## BRIEF
Report every line in the records below that holds the word "phase".

Top of LISTED ENTRIES

Experimental results

Experiment gives (Sb7Se8)(GaCl4)2(Ga2Cl7)3 (triclinic, 100 K) a unit cell of a = 10.851 Å, b = 15.503 Å, c = 18.932 Å.
Experiment gives PbBi2S4 (galenobismutite, synthetic) a unit cell of a = 11.73 Å, b = 14.47 Å, c = 4.08 Å.
Experiment gives Zn70Mg12Dy18 ((Zn,Mg)4RE type, hexagonal) a unit cell of a = 14.3 Å, c = 14 Å.
Experiments find that Ca2Ni(PO4)2(H2O)2 (cassidyite) has a unit cell of a = 5.71 Å, c = 5.41 Å.
Experiments find that Mg2SnS4 (orthorhombic) has a unit cell of a = 12.93 Å.
Experiments find that ZnO (film, epitaxial on c-plane sapphire with ZnO buffer) has a unit cell of c = 5.21 Å.
Experiment gives Pd0.35Ni0.65Si (orthorhombic, bulk) a unit cell of a = 5.78 Å, b = 5.33 Å, c = 3.32 Å.
Experiment gives Zr0.2Ce0.8O2 (cubic, hydrothermally treated at 1400 C) a unit cell of a = 5.358 Å.
Experiment gives TbCo2Si2 (I4/mmm, powder, ThCr2Si2 type) a unit cell of a = 3.901 Å, c = 9.797 Å.
Experiment gives Eu (Im-3m, bcc, 98-99% pure) a unit cell of a = 4.606 Å.
Experiments find that AlLi3N2 (distorted antifluorite superstructure (cI96)) has a unit cell of a = 9.48 Å.
Experiments find that NaNbO3 (powder, orthorhombic, Pbcm, 573 K) has a unit cell of a = 5.533 Å, b = 5.563 Å, c = 15.645 Å.
Experiments find that Cu3Sn (ε', orthorhombically deformed A3, approximate composition) has a unit cell of a = 9.93 Å, b = 5.5 Å.
Experiments find that Sm5Si3O12N (P63, apatite type) has a unit cell of a = 9.517 Å, c = 6.981 Å.
Experiment gives NbO2 (powder, rutile type) a unit cell of a = 4.84 Å, c = 2.99 Å.
Experiments find that Ru(NH3)5N2Br2 (cubic) has a unit cell of a = 10.41 Å.
Experiments find that AgCd (Pm-3m, β' (B2), stable below 210 °C) has a unit cell of a = 3.332 Å.
Experiments find that CrB4 (orthorhombic) has a unit cell of a = 4.744 Å, b = 5.477 Å, c = 2.866 Å.
Experiment gives YbAlZn11O14 (R-3m, (1,11)-type) a unit cell of a = 3.273 Å, c = 102.6 Å.
Experiments find that SiO2 (α-quartz) has a unit cell of a = 4.9 Å, c = 5.397 Å.
Experiments find that TiO2 (brookite) has a unit cell of a = 9.16 Å, b = 5.45 Å, c = 5.15 Å.
Experiment gives Zr (Im-3m, bcc, high-temperature phase, above 862 C) a unit cell of a = 3.609 Å.
Experiment gives N2 (P63/mmc, β, hcp, 45 K) a unit cell of a = 4.039 Å.
Experiment gives Sr (Im-3m, bcc, 887 K) a unit cell of a = 4.849 Å.
Experiments find that Ho (P63/mmc, hcp, 298 K) has a unit cell of a = 3.583 Å, c = 5.629 Å.
Experiment gives K8Sm2(SO4)7 (powder, compound's identity marked as doubtful) a unit cell of a = 6.91 Å, b = 8.6 Å, c = 12.65 Å.
Experiments find that Si5.347Al0.653O0.653N7.347 (ceramic, β-SiAlON, phase in hot-pressed SiAlON/BAS ceramic, z from source) has a unit cell of a = 7.623 Å, c = 2.922 Å.
Experiments find that SmSbTe3 (R-3m, Bi2Te2S type) has a unit cell of a = 4.46 Å, c = 30.2 Å.
Experiment gives Cs (Im-3m, bcc) a unit cell of a = 6.067 Å.
Experiment gives Mg6Fe2(CO3)(OH)16(H2O)4 (pyroaurite) a unit cell of a = 6.219 Å, c = 46.83 Å.
Experiment gives Fe (Im-3m, bcc, 298 K) a unit cell of a = 2.867 Å.
Experiment gives VB2 (P6/mmm, C32) a unit cell of a = 3.01 Å, c = 3.07 Å.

Laboratory data

As measured, CrB2 (AlB2 type, for Cr-B) is found to have a bond length of 2.3 Å. BP (zincblende, for B-P, 298 K) was studied experimentally, and its bond length equals 1.965 Å.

What is the band gap of HfNi2Sn? It has none, as it is a metal.

SrNi2As2 is a metal, with no band gap.

The accepted value for the band gap of ErNi0.96Sb is 0.1 eV.

CeNi has a band gap of 0 eV. It is a metal.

For zinc disulfide, E_g = 2.7 eV.

The band gap of cadmium indium sulfide is approximately 2.28 eV.

For RbGaGeS4, the band gap is 3.26 eV.

What is the band gap of Cu2MgSn3S8? It is 1.65 eV.

The conduction band of Ag3SI (β) lies about 1.11 eV above its valence band.

For lithium orthothiostannate (Li4SnS4), the band gap is approximately 3.54 eV.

Reported measurements

compound & method & melting point [K] \\
\hline
Sm2O3 & experiment & 2600 \\
Er2S3 & experiment & 2003 \\
Pd (cubic) & experiment & 1827 \\
ThO2 & experiment & 3600 \\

Bottom of LISTED ENTRIES

## RESULT FOR THIS EXERCISE
Experiment gives Zr (Im-3m, bcc, high-temperature phase, above 862 C) a unit cell of a = 3.609 Å.
Experiments find that Si5.347Al0.653O0.653N7.347 (ceramic, β-SiAlON, phase in hot-pressed SiAlON/BAS ceramic, z from source) has a unit cell of a = 7.623 Å, c = 2.922 Å.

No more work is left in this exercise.